Thursday, August 6, 2015

Chapter 22 Reflection

     I found many concepts interesting throughout this course changed my way of seeing economics and had a lot of fun learning about them. Even on a day to day basis I was able to see the different parts of economics we were learning about at work. The biggest things that I learned about were all the small parts that effect the economy in big ways especially with exports and imports.
     The short run trades off between inflation and unemployment because as the inflation rate rises unemployment becomes lower. However if inflation rate decreases unemployment begins to increase so an economy must find a good median where the inflation rate is not to high or too low so that unemployment is not too high or low. There is not a long-run trade-off because this is expected inflation that an economy is able to adjust and even out the unemployment rate. The short-run will not last for a very long time because as time goes by the economy is used to a higher rate of inflation.

Chapter 21 Reflection

    As consumer confidence declines the consumers spending drops during a recession. Public policies can help consumers to save money to help them to spend later by putting higher or lower taxes on certain objects. In  a boom consumer confidence increases and at the same time consumer spending increases because of the wealth of a household which in turn increases income for the nation and helps the production of goods. I think that policies are more effective when achieving economic stability because even though it could take a few months for the changes to occur they change. This shows that reactions need to be quick to adjust the economy and to fix them in the correct ways to benefit the economy.

Chapter 20 Reflection

     This chapter talked about economic fluctuations and how they are always changing and are very hard to predict. Fluctuations are always happening in the economy and one of the biggest and most recent was in 2008 and 2009 where the unemployment rate jumped by 5.6 percent between 2007 and 2009. This lead to falling incomes for families as well as many unemployed during the depression which didn't help those just graduating since they couldn't get high level jobs and employers were forced to lay off lower level workers. Another big point in this chapter was the aggregate demand which depends on the price levels of consumption, investment, government purchase or exports. This shows the effects of changing prices and how they can affect an economy for the better or worse and help them to thrive or to spiral out of control.
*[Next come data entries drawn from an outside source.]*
{"formula": "Al2Pt3Ni", "sg": "Cmmm", "xc": "DFT (r2SCAN)", "quadrupole coupling size (Al) [MHz]": 1.94, "highest NQR line (Al) [MHz]": 0.582}
{"formula": "TlKRb2F6", "sg": "C2/m", "xc": "DFT (r2SCAN)", "quadrupole coupling size (K) [MHz]": 1.64, "highest NQR line (K) [MHz]": 0.844, "field gradient Vzz (Tl) [×10²¹ V/m²]": 1.46, "field gradient's asymmetry (Tl)": 0.98}
{"formula": "MgLa2O4", "sg": "I4/mmm", "xc": "DFT (r2SCAN)", "quadrupole coupling size (Mg) [MHz]": 17.0, "highest NQR line (Mg) [MHz]": 5.11}
{"formula": "SrHf(BO3)2", "sg": "R-3", "xc": "DFT (r2SCAN)", "quadrupole coupling size (Hf) [MHz]": 353, "highest NQR line (Hf) [MHz]": 75.7, "field gradient Vzz (B) [×10²¹ V/m²]": 2.74, "field gradient's asymmetry (B)": 0.00, "quadrupole coupling size (B) [MHz]": 2.69, "highest NQR line (B) [MHz]": 1.34}
{"formula": "BiCsGeTe3", "sg": "P2_1/m", "xc": "r²SCAN+rVV10", "quadrupole coupling size (Bi) [MHz]": 59.3, "highest NQR line (Bi) [MHz]": 9.28, "field gradient Vzz (Ge) [×10²¹ V/m²]": -7.42, "field gradient's asymmetry (Ge)": 0.26, "quadrupole coupling size (Ge) [MHz]": 35.2, "highest NQR line (Ge) [MHz]": 5.83}
{"formula": "YbNi2B2C", "sg": "I4/mmm", "xc": "DFT (r2SCAN)", "quadrupole coupling size (B) [MHz]": 1.31, "highest NQR line (B) [MHz]": 0.654, "field gradient Vzz (C) [×10²¹ V/m²]": -1.75, "field gradient's asymmetry (C)": 0.00}
{"formula": "ZnAu2Ag2Cu", "sg": "Pmc2_1", "xc": "DFT (r2SCAN)", "quadrupole coupling size (Zn) [MHz]": 4.63, "highest NQR line (Zn) [MHz]": 1.38}
{"formula": "C10H12As2Cl4O2S2", "sg": "P21/c", "xc": "r²SCAN+rVV10", "quadrupole coupling size (O) [MHz]": 10.5, "highest NQR line (O) [MHz]": 2.87, "field gradient Vzz (S) [×10²¹ V/m²]": -21.1, "field gradient's asymmetry (S)": 0.63, "quadrupole coupling size (S) [MHz]": 35.5, "highest NQR line (S) [MHz]": 18.9}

DFT results

[transition-state theory on HSE06-D3(BJ)//r²SCAN+rVV10] amorphous SiO2 with 4.1 OH/nm², reaction [CH3O3S]* + Ru(tmm)(CO)3 → [CH3O3S]Ru(tmm)(CO)2* + CO (Ru(tmm)(CO)3 = tricarbonyl(trimethylenemethane)ruthenium) at a full inhibitor layer of methanesulfonic acid (bound by MeSO3H + OH* → CH3SO3* + H2O; 3.4 per nm²), less one molecule per cell,, 1.45 nm² slab cell, gas phase at 10 Pa (remark: not checked against measurements; an unconfirmed saddle; one patch of a glass that a learned potential made; the slab has a lower form; with estimated vibrations): log10 of the rate constant of the reaction from the adsorbed state in s⁻¹ (250 °C) = -7.3
[transition-state theory on optB88-vdW//r²SCAN+rVV10] clean Ru(0001) surface, reaction Ru(tmm)(CO)3 → Ru(tmm)(CO)3* (between the inhibitors; Ru(tmm)(CO)3 = tricarbonyl(trimethylenemethane)ruthenium) at a full inhibitor layer of trimethylamine (bound by NMe3 → C3H8N* + ½ H2; 3.2 per nm²), less one molecule per cell,, 1.57 nm² slab cell, gas phase at 10 Pa (remark: not checked against measurements; from a constrained structure, not a true saddle; the top may be a constrained point on the way into the layer; with estimated vibrations): log10 of the rate constant of the reaction from the adsorbed state in s⁻¹ (250 °C) = 10.3
[transition-state theory on HSE06-D3(BJ)//r²SCAN+rVV10] amorphous Si3N4 with 4.3 NH2 and 4.3 NH per nm², reaction NH2* + iPrOH → OiPr* + NH3 (iPrOH = isopropanol), 1.16 nm² cell, gas at 10 Pa (remark: r2SCAN+rVV10 missed its lab check on sticking probabilities; its edge-sharing tetrahedra may be unusually reactive; one patch of a glass that a learned potential made; the slab has a lower form; with estimated vibrations): log10 of the rate constant of the reaction from the adsorbed state in s⁻¹ (250 °C) = -3.2
[transition-state theory on HSE06-D3(BJ)//r²SCAN+rVV10] bare a-Al2O3, reaction MoF6 → MoF5* + F*, 1.11 nm² slab cell, gas phase at 10 Pa (remark: r2SCAN+rVV10 missed its lab check on sticking probabilities; a higher saddle may lie on the way; one patch of a glass that a learned potential made; the adsorbed molecule has a nearly broken bond): log10 of the rate constant of the reaction from the adsorbed state in s⁻¹ (250 °C) = 12.1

| Compound | Space group | Functional | Remark | Result | expt. |
|---|---|---|---|---|---|
| Cu2MnFeS4 | P1, triclinic | r2SCAN | the magnetic order is undecided | largest atomic moment 3.97 μB; magnetisation 0.05 T; size of the spin polarisation at Fermi level 17 %; lead of parallel spins over the best other order -117 meV per magnetic atom | - |
| TbAcFe2O6 | Pmc21, orthorhombic | r²SCAN+U | 4f moments left out | largest atomic moment 3.89 μB; magnetisation 0.00 T; lead of parallel spins over the best other order -229 meV per magnetic atom | - |
| Sr2GaAsO6 | Fm-3m, cubic | r2SCAN | - | volume 11 Å³ per atom | - |
| Y2CuO4 | I4/mmm | r2SCAN | - | mass that the first step gives off as O2 5.2 % | - |
| CoRuO4 | I41md, tetragonal | r²SCAN+U | - | net magnetic moment 0.0 μB per atom | - |
| BeV2F6 | P21, monoclinic | r²SCAN+U | - | largest atomic moment 2.25 μB; magnetisation 0.00 T; lead of parallel spins over the best other order -9.5 meV per magnetic atom | - |
| KAlSi | P4/nmm, tetragonal | r2SCAN | - | volume 25 Å³ per atom | - |
| BaPt(CN)4 | C2/m, monoclinic | r²SCAN+rVV10 | - | formation energy -0.2 eV per atom | - |
| KIrTlH7 | Cm, monoclinic | r2SCAN | - | density 5.07 g/cm³; energy above competing phases -14 meV/atom; cohesive energy 2.84 eV/atom | - |
| Co4NiPd | Amm2, orthorhombic | r2SCAN | - | volume 11 Å³ per atom | - |
| Cr2VS3 | P63/mcm | r²SCAN+rVV10 | - | spin polarisation of a current along its best direction 0.0 %; largest altermagnetic splitting 0.26 eV; mean altermagnetic splitting 0.037 eV; lead of the best altermagnetic order over the best other 22.7 meV per magnetic atom | - |
| RbCuSb2Te4 | Cmcm, orthorhombic | r²SCAN+rVV10 | - | energy above competing phases 36 meV/atom | - |
| Ba5NiSn2 | Fmmm, orthorhombic | r2SCAN | - | formation energy -0.5 eV per atom | - |
| BaLuScO4 | C2/m | PBEsol | - | formation energy -3.4 eV per atom | - |
| Be2PCl | Pna21, orthorhombic | r²SCAN+rVV10 | - | net magnetic moment 0.0 μB per atom | - |
| Cs3Bi2Br9 | P-3m1 | HSE06 | - | calculated band gap 3.2 eV | optical gap 2.58 eV (layered vacancy-ordered triple perovskite, powder, 300 K, diffuse reflectance) |
| Sc2CF2 | P63mc, hexagonal | HSE06 | - | calculated band gap 1.8 eV | - |
| ZrCu | Cmcm | r2SCAN | - | net magnetic moment 0.0 μB per atom | - |
| LiN3 | R-3m | HSE06, on r²SCAN's cells | - | HSE06 gap's slope with pressure -62.7 meV per GPa; slope of the HSE06 band gap with the logarithm of the volume 2.35 eV | - |
| Fe4V3O12 | P1, triclinic | r²SCAN+U | - | net magnetic moment 0.9 μB per atom | - |
| Rh2VGe | I4/mmm | r2SCAN | - | calculated band gap 0.0 eV | - |
| TaSe2 | Pnnm, orthorhombic | PBE | - | volume 23 Å³ per atom | TaSe2 (P63/mmc): volume 21.58 Å³/atom (diffraction) |
| Na3AgO2 | Ibam, orthorhombic | r2SCAN | - | volume 14 Å³ per atom | volume 14.74 Å³/atom (diffraction) |
| K3HgCl3 | Pm-3m | HSE06 | - | calculated band gap 3.7 eV | - |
First-principles data

crystal  symmetry  system  theory  remark  VBM depth below vacuum [eV]  measured
NaZnF3 (sodium zinc fluoride)  Pnma, #62  (001) facet, 8.1 Å thick layer  PBEsol  -  7.30  -
BN  P-6m2  sheet, 2 layers  rev-vdW-DF2  doubtful  6.04  -
Li2HOI(001) surface  Pnma, #62  13.0 Å thick layer  PBEsol  -  5.84  -
rhombohedral bismuth(III) selenide  R-3m, #166  2D form, 2-layer stack  LDA  -  5.91  -
ordered In0.5Ga0.5S  R3m, #160  2D form, 4-layer stack  PBEsol+D3  doubtful  6.29  -
ordered Cd0.5Zn0.5Cl2  P2/m, #10  2D form, 2-layer stack  PBE  -  7.85  -
wulfenite (lead molybdate)  I41/a, #88  (001) facet, 9.0 Å thick layer  PBE  -  6.94  -
corundum-type indium(III) oxide(0001) surface  R-3c, #167  4.9 Å thick layer  PBE0@PBE  -  7.17  In2O3 (Ia-3): ionisation energy 8.15 eV
CuPt-type In0.5Al0.5P(11-20) surface  -  10.1 Å thick layer  r2SCAN  -  5.69  -
zinc-blende cadmium oxide(110) surface  -  10.6 Å thick layer  HSE06  -  6.57  -
GaSb (gallium antimonide)  -  (110) facet, 8.8 Å thick layer  PBE  -  4.56  ionisation energy 4.91 eV ((110) face)
InSb3Se3Te3  -  2D form  PBE  doubtful  5.31  -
First-principles data

[r²SCAN on HSE06 geometries] 4H-SiC [P63mc], interstitial C, 4H polytype, charge +1, spin 1/2, about C1 symmetry, nucleus: C with 1 C at 1.31 Å and 2 Si at 1.83 to 1.84 Å, part of the defect, 1.31 Å from the atom with the most spin (remark: in a test radical the isotropic part was over 25% off the all-electron value): isotropic ¹³C hyperfine coupling a = 26.7 MHz, axial ¹³C hyperfine coupling b (A∥ = a + 2b) = 29.8 MHz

The other side that also effects the aggregate demand is the aggregate supply which depends on the labor, capital, natural resources and technology that are being supplied to a country. This also can make or break an economy depending if another country can make goods cheaper as well as if the supplies coming into an economy are too expensive. In the end this chapter shows how easy it is to fluctuate a countries economy with relatively small changes that will either allow for an economy to prosper or to sink like a rock.